▶ _AIM OF THE TASK_
Using the text on trust in coopetition, answer these short questions.
1. What does high trust reduce, according to the item on enabling cooperation?
2. Which formula is listed for the trust ceiling?
3. What behavioral implication does the table list for T values of 0.2 - 0.4?

Conceptual Foundation

Why Trust Matters in Coopetition

In coopetitive relationships, actors face ongoing temptation to defect, to capture short-term gains at the partner’s expense. Trust addresses this by: 1. Enabling Cooperation: High trust reduces perceived exploitation risk

  1. Gating Information Sharing: Actors share more with trusted partners
  2. Supporting Long-Horizon Planning: Trust enables commitment to joint investments
  3. Creating Relationship Value: Trusted partnerships are more productive

The Trust Evolution Challenge

Trust is inherently dynamic:

Classical game theory lacks mechanisms for this dynamic evolution. Our formalization addresses this gap.

Distinguishing Trust Concepts

Concept Definition Our Formalization
Immediate Trust Current confidence in partner $T_{ij} \in [0, 1]$
Reputation Historical track record $R_{ij} \in [0, 1]$ (damage)
Trustworthiness Actual reliability Not modeled (observable only through signals)
Trust Ceiling Maximum achievable trust $\Theta = 1 - R$

Two-Layer Trust Architecture

Layer 1: Immediate Trust ($T_{ij}$)

Definition: Actor $i$’s current confidence in actor $j$’s reliability and cooperative intent.

Trust Evolution Curve

Properties:

Interpretation:

T Value Interpretation Behavioral Implication
0.0 - 0.2 No trust Expect defection; protect self
0.2 - 0.4 Low trust Cautious engagement; verify behavior
0.4 - 0.6 Moderate trust Willing to cooperate with monitoring
0.6 - 0.8 High trust Confident cooperation; share information
0.8 - 1.0 Full trust Deep partnership; strategic alignment

Layer 2: Reputation Damage ($R_{ij}$)

▶ _RECORD SET_
Simulation summary

When NbWMn₄ (#164) (+3% biaxial strain parallel to (0001), zero out-of-plane strain) is calculated with GGA-PBEsol (remark: doubtful: the average over energy may be far from the value at the Fermi level itself, and can even change the other way), the N(E) within ~0.4 eV of EF is 1.479 states/eV per atom.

DFT (r2SCAN) gives Sc5PBi3As (Imm2, No. 44) a density of 6.599 g/cm³, a mean distance to the nearest neighbour of 2.789 Å, a lattice constant a of 4.009 Å, a lattice constant b of 5.818 Å, a lattice constant c of 20.66 Å and a mean distance from Bi to its 6 nearest neighbours of 2.968 Å. PBEsol+DMFT gives Fe2B (iron hemiboride) (I4/mcm, No. 140) a largest lasting moment of a d shell in the paramagnet of 0.872 μB and a largest instantaneous moment of a d shell of 1.931 μB. hybrid DFT (HSE06) predicts that ordered Mg0.5Zn0.375Cd0.125S (P1, No. 1) has a mean electron mass of 0.23 electron masses. MACE-MPA-0 (machine-learned potential) predicts that La substituting for Ca in Ca2CuO3 (Immm) (1 in 10) has a substitution energy of -1.5 eV. optPBE-vdW gives a (100) film of Sr2NiO3Cl (thickness ~8 Å, V replacing the outermost Ni atoms) a largest spin moment on one atom of 1.442 μB. TM predicts that RuCuGa2 (P4/mmm, No. 123) has a calculated band gap of 0.0 eV. r2SCAN-L predicts that a neutral Ge vacancy (VGe) in Ni4Ga3Ge (R3, No. 146) (32-atom simulation cell) has a density of states within about 0.4 eV of the Fermi level of 0.414 states/eV per atom. DFT-PBEsol gives the (10-10) surface of Ba2Mg6Sn3 (P-62m) (22.7 Å film) a work function of 3.1 eV. hybrid DFT (HSE06) predicts that Si substituting for Tl in KTlTe5 (Cm) (1 in 4) has a substitution energy of 1.8 eV. DFT (r2SCAN) gives Si substituting for Ge (SiGe) in Fe2CoGe (F-43m, No. 216) (1/8 substitution) a substitution energy of -0.8 eV. DFT (LDA) predicts that the CsVCl6 (110) surface (F-43m, No. 216) (slab thickness = 14.2 Å) (remark: doubtful: it includes the strain energy of another functional's geometry) has a surface energy of 0.1 J/m². MGGAC gives ordered CaZnSi0.5Ge0.5 (P-6m2, No. 187) a density of states within about 0.2 eV of the Fermi level of 0.140 states/eV per atom. DFT (r2SCAN) gives C substituting for S (site 2 of 2) in Y6As2PS3 (P-1) (1 in 9) a density of states within about 0.4 eV of the Fermi level of 0.260 states/eV per atom. TM predicts that a sheet of InAlS3 (Cmc2_1, No. 36) (number of layers: 1) has a calculated band gap of 2.6 eV. HSE12s predicts that the Ba2RuO2Se2 (010) surface (C2/m, No. 12) (slab thickness = 8.0 Å) has a largest spin moment on one atom of 1.452 μB. DFT (LDA) predicts that a sheet of Bi2In3SbTe9 (Cm, No. 8) (number of layers: 1) (remark: doubtful) has an ionization potential of 5.4 eV.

{"compound": "P-3m1 La2O3(0001)/I-42d CuGaSe2(101)", "method": "r2SCAN+rVV10", "ideal work of separation (W_sep) [J/m2]": 0.656, "minimum distance across the interface d_min [Å]": 1.84, "interface dipole Δ [eV]": -0.736}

We ran WC on ordered InP0.375As0.625 (Pm) (Pm chemical order, 46% hetero-pairs) (remark: doubtful: it includes the strain energy of another functional's geometry) and found that its energy relative to the Amm2 order with 42% unlike pairs is -0.504 meV/atom.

Ru(acac)(CO) on Ru(10$\bar{1}$1), acac: acetylacetonate by rev-vdW-DF2 -> shortest bond from adsorbate Ru to surface Ru 2.52 Å, shortest bond from adsorbate C to surface Ru 2.15 Å, shortest bond from adsorbate O to surface Ru 2.08 Å, longest C-C bond length within the adsorbate 1.52 Å, longest Ru-O bond length within the adsorbate 2.10 Å, longest C-O bond length within the adsorbate 1.43 Å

Task: estimate the r2SCAN meta-GGA result for Tl3TaS4 (I-43m, no. 217).
Answer: calculated energy band gap 2.9 eV
Experimentally, it has an optical gap of 2.6 eV (optical transmittance edge).

Task: estimate the B3LYP result for La7Ag8GaO16 (R-3m, no. 166) (no spin).
Answer: calculated energy band gap 3.4 eV

Task: estimate the HSE06 hybrid DFT result for HfZr3O8 (P1).
Answer: calculated energy band gap 5.3 eV

Q: What does GW (G0W0@r2SCAN) give for CsTbMgTe3 (Cmcm, no. 63) (start: r²SCAN) (remark: 4f levels left out)?
A: The calculated energy band gap is 3.2 eV.

Task: estimate the r2SCAN meta-GGA result for TlPO3 (P-421c, no. 114).
Answer: calculated energy band gap 3.9 eV

Task: estimate the HSE06 hybrid DFT result for MgGa2Se4 (R-3m, no. 166).
Answer: calculated energy band gap 1.1 eV
Experimentally, it has a band gap of 2.2 eV (290 K, optical absorption).

Q: What does r2SCAN meta-GGA give for Ti2GeN (P63/mmc, no. 194)?
A: The calculated energy band gap is 0.0 eV.

Q: What does HSE06 hybrid DFT give for PtW7Se16 (P1)?
A: The calculated energy band gap is 0.7 eV.

Q: What does HSE06 hybrid DFT give for olivine-type Mg2GeS4?
A: The calculated energy band gap is 3.5 eV.

Task: estimate the GW (G0W0@r2SCAN) result for orthorhombic Sb2Se3 (Pnma, no. 62) (start: r²SCAN).
Answer: calculated energy band gap 1.5 eV
Measurements on Sb2Se3 (Pnma) find a band gap of 1.2 eV (orthorhombic, 0 K, approximate).

Task: estimate the HSE06 hybrid DFT result for CaSc2Te4 (P2/m).
Answer: calculated energy band gap 0.9 eV

Q: What does HSE06 hybrid DFT give for double perovskite NaLaMgWO6 (C2/m, no. 12)?
A: The calculated energy band gap is 4.6 eV.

Computed values

We ran HSE06 on BaAgGaSn2 (I4mm) and found that its N(E) within ~0.2 eV of EF is 0.206 states/eV per atom.
We ran PBEsol on AgTlTe (P4/nmm) and found that its V/N is 27.9 Å³/atom. In experiments on AgTlTe (Pnma), the volume is 27.44 Å³/atom (diffraction).
When MgCd2Hg3Te6 (P3m1) is calculated with HSE06, the calculated lowest direct band-gap energy E_dir is 0.643 eV.
When ordered MgS0.5Te0.5 (P3m1) (uniaxial strain ∥ [0001]: -3%, transverse dimensions constant) is calculated with HSE06, the wavenumber of the lowest-lying optical phonon at the Brillouin zone centre (negative if imaginary) is 30.26 cm^-1.
When 15R-ZnS (R3m) (+1.6% biaxial strain parallel to (0001), zero out-of-plane strain) is calculated with r2SCAN, the E_strain is 5.654 meV atom⁻¹ and the average in-plane stress (σxx + σyy)/2 (tensile > 0) is 2.794 GPa.
When ordered MnSn0.5Si0.5 (Cmmm) is calculated with MACE-MPA-0 (machine-learned potential) (remark: doubtful: it relaxed to a cell whose proportions differ from the given one's by over 8%), the V/N is 15.1 Å³/atom.
When CdZn5STe3Se2 (Cm) is calculated with HSE06, the mean interatomic distance between selenium and its 4 nearest neighbouring atoms is 2.526 Å and the mean interatomic distance between tellurium and its 4 nearest neighbouring atoms is 2.679 Å.
When Cu10InSn (C2/m) (-2.4% biaxial strain parallel to (010), zero out-of-plane strain) is calculated with HSE12s, the calculated VBM–CBM gap is 0.00 eV.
Simulation summary

Task: estimate the rev-vdW-DF2 result for SnTe2 (P-3m1).
Answer: volume per atom 31 Å³/atom

Experiment gives unstrained NbB (Cmcm) a volume of 11.39 Å³/atom (diffraction).
Q: What does r²SCAN give for CrB-type NbB (Cmcm) (+0.75% biaxial strain in the (001) plane)?
A: The volume per atom is 12 Å³/atom.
Calculated properties

Q: What does a learned potential, Reuss's bound at 300 K, on a structure that the potential relaxed and DFT didn't give for Y<sub>5</sub>AsSe<sub>4</sub> [Immm]?
A: The bulk modulus in the Reuss approximation at 300 K computed with a machine-learned force field is 85.4 GPa.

Simulation summary

## cubic Cs$_{2}$AgBiBr$_{6}$ [No. 225]
r²SCANh results
calculated smallest direct band-gap energy E$_{g}$,dir: 3.29 eV
experimental value: Cs2AgBiBr6 (Fm-3m): smallest direct gap = 2.5 eV (film, optical absorption)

r2SCAN predicts that MgHg2Be3S6 (space group #8) has a calculated band gap E_g of 1.99 eV.
evGW@r2SCAN predicts that CaGa2As2 (space group #166) has a calculated band gap E_g of 0.54 eV.
SOGGA predicts that TiTaCN (space group #157) has a calculated band gap E_g of 0.00 eV.
HSE06 predicts that BaAu2P2 (space group #139) has a calculated band gap E_g of 0.00 eV.
sX-LDA predicts that ordered InP0.5As0.5 (space group #11) has a calculated band gap E_g of 0.54 eV.
TASK predicts that LaY2Sn (space group #123) has a calculated band gap E_g of 0.00 eV.
HSEsol predicts that Zn2HgGe3As6 (space group #5) has a calculated band gap E_g of 0.00 eV.
HSE06 predicts that AlB2N3 (space group P-4m2) (at 3 GPa) has a calculated band gap E_g of 3.53 eV.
{"formula": "orthorhombic NaTl₃Nb₄O₉(PO₄)₂", "sg": "Ama2", "xc": "DFT-r2SCAN", "mean atomic volume [A^3/atom]": 14.4, "expt.": "volume 14.33 Å³/atom (293 K, diffraction)"}
{"formula": "Li2PuPN", "sg": "I4/mcm", "xc": "DFT-r2SCAN", "mean atomic volume [A^3/atom]": 14.9}
{"formula": "monoclinic Ca₂FePdO₆", "sg": "C2/m", "xc": "r2SCAN+U", "mean atomic volume [A^3/atom]": 11.2}
{"formula": "La6Sn2CO", "sg": "Fm-3m", "xc": "DFT-r2SCAN", "mean atomic volume [A^3/atom]": 27.1}
{"formula": "orthorhombic SrAg₅Te₄", "sg": "Immm", "xc": "r2SCAN+rVV10", "mean atomic volume [A^3/atom]": 27.5}
{"formula": "rhombohedral Hf₄Zr", "sg": "R3̄m", "xc": "DFT-r2SCAN", "mean atomic volume [A^3/atom]": 22.6}
{"formula": "tetragonal BaAgInGe₂", "sg": "I4̄m2", "xc": "DFT-r2SCAN", "mean atomic volume [A^3/atom]": 24.6}
{"formula": "tetragonal ZrCrSi", "sg": "I4/mmm", "xc": "DFT-r2SCAN", "mean atomic volume [A^3/atom]": 16.6}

DFT results

[r2SCAN ΔSCF] TaN(001)/a-Al2O3/TaN(001) stack with 4.8 extra O atoms per nm², Al atom (bonded to 4 O at 1.75 to 1.79 Å; 5.0 Å into the amorphous Al2O3 from the electrode's outer plane) in a stack (remark: atoms' shifts narrowly missed their lab check; one small model of the interface; the stack has a lower, rebuilt form; the shift's zero is unsure by a few tenths of an eV; the frozen core made Al's shifts 12% off in test molecules): Al 2p binding energy shift relative to the average in amorphous Al2O3 at 3 to 5.5 Å from the metal = 0.11 eV
[rev-vdW-DF2] the reaction Cu(dmap)2* → Cu(CH3N(CH3)CH2CH(CH2)O)(dmap)* + H* on Al-terminated θ-CuAl2(001) precovered with 5.5 CH3 per nm², 1.83 nm² cell, dmap: 1-dimethylamino-2-propoxide (remark: the surface itself rearranges; the layer rearranges into a higher form than its reference, and a lower one may exist): dTS(C-H), breaking bond = 1.68 Å, TS imaginary mode frequency with a frozen slab (absolute value) = 1095 cm-1, net adsorbate charge at the transition state from Bader analysis = -2.73 e, zero-point energy contribution to the forward activation barrier = -0.20 eV
[r²SCAN] a-InGaZnO (In:Ga:Zn = 2:1:2), 28 In atoms, defect-free, quenched sample 2 (remark: not checked against measurements; a learned potential made the glass): rms deviation of per-atom initial-state In 1s shifts from their mean = 0.29 eV, min. In 1s ΔEB (initial state, vs. mean) = -0.60 eV, largest upward shift of the In 1s core-level binding energy from its site-averaged value (initial-state model) = 0.51 eV
[HSE06 on r2SCAN+rVV10 geometries] Pca2₁ Hf0.5Zr0.5O2 with 6.25% Gd on cation sites, compensated by vacancies on 1.56% of O sites, (111) film at +1% biaxial strain, one quasi-random Hf15Zr15Gd2O63 cell, uniform polarization reversal with the polar and spacer layers swapping roles (remark: 4f levels left out): computed energy gap (at the transition state) = 5.18 eV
{"compound": "clean Ru(0001) vs. amorphous SiO₂ with 4.1 OH/nm²", "system": "initial uptake of tricarbonyl(2,3-dimethylbutadiene)ruthenium after the inhibitor bis(dimethylamino)dimethylsilane (100 Pa; a layer with a one-molecule gap in each cell wherever it stays), precursor at 10 Pa", "method": "transition-state theory on r2SCAN+rVV10 (no better than guessing on published processes)", "remark": "this method missed its lab check on sticking probabilities; first steps on ideal surfaces, not a film's selectivity; one patch of a glass that a learned potential made; the slab has a lower form; this approach missed its lab check on selectivity; uptake on Ru(0001) may be too high; uptake on SiO2 may be too high", "log10 of the Ru(0001)/SiO₂ uptake rate ratio at 150 °C": 23.7, "log10 of the Ru(0001)/SiO₂ uptake rate ratio at 250 °C": 20.6, "log10 of the Ru(0001)/SiO₂ uptake rate ratio at 350 °C": 18.5}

Computed values

According to PET-OMAD-S (machine-learned potential), orthorhombic palladium monosilicide has a mean atomic volume of 14.5 Å3/atom. In experiments on PdSi (Pnma), the volume is 14.51 Å³/atom (diffraction). According to PET-OMat-S+D3(BJ) (machine-learned potential), InS [C2/m] has a mean atomic volume of 22.4 Å3/atom. Measurements on InS (Pnnm) find a volume of 23.29 Å³/atom (diffraction). At the PBEsol level, GaInP2 [Pm] shows a mean atomic volume of 22.6 Å3/atom. At the PBEsol level, orthorhombic LaInO3 [Pnma] shows a mean atomic volume of 13.9 Å3/atom. Measurements on it find a volume of 13.97 Å³/atom (295 K, diffraction). At the PBE level, monoclinic ordered Si0.5Ge0.5 [Cm, #8] shows a mean atomic volume of 22.4 Å3/atom. At the PBEsol level, monoclinic AgIn [Pm, #6] shows a mean atomic volume of 20.0 Å3/atom. At the SevenNet-l3i5 (machine-learned potential) level, tetragonal RuNiSi4 [P4/mmm, #123] (remark: doubtful: it relaxed to a cell whose proportions differ from the given one's by over 8%) shows a mean atomic volume of 14.2 Å3/atom. At the PET-MAD-S 1.6 (machine-learned potential) level, orthorhombic ordered W0.5Mo0.5Si2 [Cmme, #67] shows a mean atomic volume of 13.3 Å3/atom.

▶ _REPLY TO THE TASK_
1. Perceived exploitation risk
2. $\Theta = 1 - R$
3. Cautious engagement; verify behavior